--- INSTRUCTIONS ---
1. Using the comment on living standards in New Zealand, answer these questions.
(a) How many words did the Government dedicate to its announcement?
(b) What percentage of Europeans were in some degree of hardship?
(c) Which age group has the lowest average living standard?
2. Decide whether each statement below agrees with the comment on living standards in New Zealand. Reply yes or no to each and quote the deciding words exactly.
(a) The Economic Living Standards Index measures the living standards of New Zealanders directly.
(b) The share of Pacific people in "severe hardship" had fallen by 2004.
(c) In 2004, 61% of beneficiaries with children were in significant or severe hardship.

--- PAGE EXTRACT ---

Beehive Chat: 'The Denial of Humanity'


Comment By Tariana Turia

The press release from the Government was glowing. "The Living Standards 2004 Report shows that three in four New Zealanders report having a fairly comfortable to very good living standard".

But in the 312 words they dedicated to their announcement, three were conspicuously absent: Maori; Pasifika and poverty. The headline actually should have been 'disparities have increased'. Full stop. End of story.

The Economic Living Standards Index is used to directly measure the living standards of New Zealanders. It describes an increased level of inequality of living standards within Aotearoa, with Maori and Pacific people, beneficiaries and low-income families with children showing increases in the proportions of people in "severe hardship". Yet this fact that latest evidence reports a "higher proportion of Maori people in hardship" doesn't even rate a mention in the Government's release.

Forty percent of Maori and 58% of the Pacific population were in some degree of hardship, compared to only 19% of Europeans.

The proportions of the Maori and Pacific populations experiencing hardship, are also more skewed towards the "severe hardship" end of the living standards continuum now than in 2000. For example, in 2000, 7% of Maori and 15% of Pacific people were in "severe hardship". By 2004 this had increased to 17% and 27% respectively.

The results highlight the poor living standards of many beneficiary children, with more than 30% of the children in these families in "severe hardship". It should not be a surprise to anyone that most children experiencing hardship were concentrated in Maori, Pacific and sole-parent beneficiary families. 61% of beneficiaries with children were in significant or severe hardship in 2004, a huge increase; up from 41% in the year 2000.

How shocking is that. Children have the lowest average living standard of all the age groups. They are disproportionately at the lower end of the ELSI scale, with more than one in three (38%) in some degree of hardship. The report concludes there is a higher rate of income poverty amongst children. And yet the Government sings a song that 3 out of 4 Nzers are 'comfortable'.

These are terrible results, which represents a Government which couldn't care less about the working poor, about vulnerable children, about impoverished families. The Maori Party will continue to point out the urgent need for support for whanau to experience transformation. Transformation from poverty to decent living standards; from multiple 'lifeshock' factors, to sites of wellbeing.

The report findings are strikingly clear:

"The results in the report vividly reinforce previous knowledge concerning the higher prevalence of disadvantage among Maori and Pacific people. The results underline the importance of maintaining a strong focus on finding effective ways of reducing these disparities".

--- SOURCE DATA ---
Pb1 -0.01239 0.01335 0.05562
Bi1 -0.00440 0.00147 0.00050
Bi2 -0.00024 0.02876 -0.00989
Bi3 0.01218 0.01046 -0.03173
Bi4 -0.00005 -0.05752 0.03387
Bi5 0.11280 0.03416 -0.38078
Bi6 0.00516 -0.00008 0.01969

Bi5 moved by 0.00293 0.00089 -0.01468
O1 0.04705 -0.01463 -0.04679
O2 0.00830 0.00752 -0.01262
O3 -0.00321 0.00500 0.00084
O4 0.02607 0.04645 -0.04841
O5 -0.00280 -0.00310 0.01543
O6 -0.04144 -0.00460 -0.10452
O7 0.00200 0.00003 -0.01030
O8 0.00047 -0.00205 -0.00050
O9 -0.01459 -0.00633 -0.05795
O10 0.00099 -0.00472 0.00205
O11 0.00176 -0.00227 0.00903
O12 -0.00106 0.00149 0.00223
O13 0.02666 0.01378 -0.03273
O14 0.00279 0.00003 0.01053
O15 -0.00813 -0.00417 0.01212
O16 0.04631 -0.02409 -0.05256
O17 0.00584 0.00198 0.00710
O18 0.00124 0.00471 -0.00149
F1 0.00216 -0.00193 0.01090
F2 -0.00079 0.00165 0.00887
F3 0.00019 -0.00927 -0.01019
F4 -0.00147 0.00693 -0.00590
F5 0.00250 0.00093 0.00271
F6 0.00097 -0.00417 0.01707
Cd1 0.00561 0.01985 0.01098
Cd2 0.00758 0.00539 0.00907
Cd3 0.00419 -0.01419 -0.02415
Cd4 -0.00004 0.00321 -0.01492
Cd5 0.00086 0.00204 -0.01896
Pb1 0.01191 -0.01294 -0.05557
Bi1 -0.00613 0.00583 -0.00308
Bi2 0.00119 -0.02870 0.01448
Bi3 -0.01743 0.00287 0.04637
Bi4 0.00689 0.04825 -0.04481
Bi5 -0.11813 -0.04292 0.38245
Bi6 0.00163 0.00207 -0.01681

Bi6 moved by 0.01500 -0.00001 -0.00001
O1 0.00140 0.00076 0.00405
O2 -0.00464 -0.00144 -0.00488
O3 0.03470 -0.00958 -0.03799
O4 0.00177 -0.00003 0.00165
O5 0.00064 -0.00119 -0.00303
O6 -0.00020 -0.00289 -0.00579
O7 0.00420 0.00167 -0.00208
O8 0.00267 -0.00080 -0.00096
O9 -0.00118 0.00004 -0.00060
O10 0.00078 -0.00464 0.00162
O11 0.03006 -0.02499 0.01104
O12 0.00229 -0.00082 0.00157
O13 0.00214 -0.00131 -0.00196
O14 0.03088 0.04229 0.00938
O15 -0.00300 0.01354 0.00489
O16 0.00099 0.00018 -0.00188
O17 -0.00425 0.00100 -0.00411
O18 0.00116 0.00457 -0.00064
F1 0.00280 -0.00281 0.00192
F2 -0.00197 0.00421 -0.00266
F3 -0.00433 -0.00100 0.00161
F4 -0.00118 0.00487 -0.00146
F5 0.00383 0.00356 -0.00165
F6 0.00440 -0.00079 0.00564
Cd1 -0.00326 -0.00298 0.00024
Cd2 -0.00104 -0.00090 -0.00004
Cd3 -0.00285 -0.00036 0.00126
Cd4 -0.01752 -0.01076 -0.00271
Cd5 0.02246 0.00509 -0.00188
Pb1 0.07514 0.00645 -0.01289
Bi1 0.01435 -0.01188 0.00529
Bi2 -0.01312 0.00409 -0.00861
Bi3 -0.00235 0.00725 0.00811
Bi4 -0.00068 -0.00380 -0.00742
Bi5 0.00165 -0.00269 0.00378
Bi6 -0.17679 -0.01395 0.04117

Bi6 moved by -0.01500 0.00001 0.00001
O1 0.00338 -0.00161 -0.00179
O2 0.00540 0.00255 -0.00298
O3 -0.03177 0.00746 0.03046
O4 -0.00185 -0.00199 -0.00097
O5 0.00062 -0.00067 0.00439
O6 -0.00254 0.00218 0.00782
O7 0.00191 0.00055 0.00335
O8 -0.00015 -0.00152 -0.00190
O9 -0.00165 -0.00025 -0.00238
O10 0.00083 -0.00434 0.00140
O11 -0.02529 0.01868 -0.01163
O12 -0.00544 0.00273 0.00354
O13 0.00304 -0.00112 -0.00238
O14 -0.03211 -0.04449 -0.01336
O15 -0.00206 -0.00842 -0.00645
O16 0.00038 0.00075 0.00059
O17 0.00925 -0.00998 0.00254
O18 0.00109 0.00424 -0.00040
F1 -0.00125 -0.00054 -0.00160
F2 -0.00041 -0.00179 0.00164
F3 -0.00356 -0.00067 0.00058
F4 -0.00147 0.00448 -0.00151
F5 0.00076 -0.00200 0.00184
F6 -0.00713 -0.00086 -0.00112
Cd1 0.00191 -0.00152 0.00126
Cd2 -0.00133 -0.00027 0.00008
Cd3 -0.00021 0.00109 -0.00025
Cd4 0.01460 0.01256 0.00319
Cd5 -0.02063 -0.00374 0.00179
Pb1 -0.07559 -0.00718 0.01131
Bi1 -0.02495 0.01958 -0.00789
Bi2 0.01436 -0.00405 0.01356
Bi3 -0.00286 0.00582 0.00652
Bi4 0.00745 -0.00639 -0.00317
Bi5 -0.00436 -0.00133 -0.00093
Bi6 0.18160 0.02202 -0.03518

Bi6 moved by -0.00075 0.01498 0.00004
O1 0.00032 0.00280 0.00370
O2 0.00269 0.00127 0.00071
O3 -0.01094 0.02456 0.01429
O4 0.00041 -0.00049 0.00266
O5 -0.00112 -0.00068 0.00651
O6 -0.00420 0.00315 -0.00177
O7 0.00133 -0.00113 0.00691
O8 0.00245 -0.00091 -0.00226
O9 -0.00160 -0.00022 0.00094
O10 0.00084 -0.00391 0.00107
O11 -0.03895 0.05125 -0.00944
O12 -0.00371 0.00222 0.00444
O13 0.00282 -0.00267 -0.00259
O14 0.03927 0.10783 0.01132
O15 -0.00473 -0.00875 -0.01006
O16 0.00074 -0.00164 0.00033
O17 0.02162 0.01667 0.01092
O18 0.00106 0.00373 -0.00003
F1 0.00279 -0.00874 0.00351
F2 -0.00246 -0.00722 0.00026
F3 -0.00439 0.00009 0.00270
F4 -0.00137 0.00383 -0.00171
F5 0.00738 -0.01393 0.00276
F6 0.00327 0.01215 -0.00083
Cd1 0.00125 0.00080 0.00411
Cd2 -0.00186 -0.00029 -0.00261
Cd3 -0.00177 0.00495 -0.00202
Cd4 -0.00606 0.05077 0.00355
Cd5 0.00648 0.01195 -0.01928
Pb1 0.00888 -0.02350 0.05018
Bi1 -0.01695 0.01736 -0.01686
Bi2 0.00055 -0.00517 -0.00567
Bi3 -0.00290 0.00891 0.00286
Bi4 0.00311 -0.00940 -0.01250
Bi5 0.00041 -0.00114 0.00071
Bi6 -0.00472 -0.23457 -0.04684

Bi6 moved by 0.00075 -0.01498 -0.00004
O1 0.00449 -0.00369 -0.00146
O2 -0.00187 -0.00007 -0.00851
O3 0.01304 -0.02630 -0.01961
O4 -0.00052 -0.00154 -0.00202
O5 0.00238 -0.00123 -0.00515
O6 0.00148 -0.00391 0.00378
O7 0.00482 0.00340 -0.00558
O8 0.00017 -0.00141 -0.00072
O9 -0.00124 0.00000 -0.00396
O10 0.00077 -0.00507 0.00195
O11 0.04304 -0.05660 0.00866
O12 0.00049 -0.00044 0.00069
O13 0.00236 0.00023 -0.00176
O14 -0.04437 -0.11514 -0.01627
O15 -0.00047 0.01375 0.00853
O16 0.00064 0.00256 -0.00162
O17 -0.01536 -0.02537 -0.01156
O18 0.00120 0.00509 -0.00100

--- ANSWERS BY ITEM NUMBER ---
1.
(a) The Government dedicated 312 words to its announcement.
(b) The figure for Europeans was 19%.
(c) Children have the lowest average living standard of all the age groups.

2.
(a) Yes: "The Economic Living Standards Index is used to directly measure the living standards of New Zealanders."
(b) No: "in 2000, 7% of Maori and 15% of Pacific people were in "severe hardship". By 2004 this had increased to 17% and 27% respectively."
(c) Yes: "61% of beneficiaries with children were in significant or severe hardship in 2004"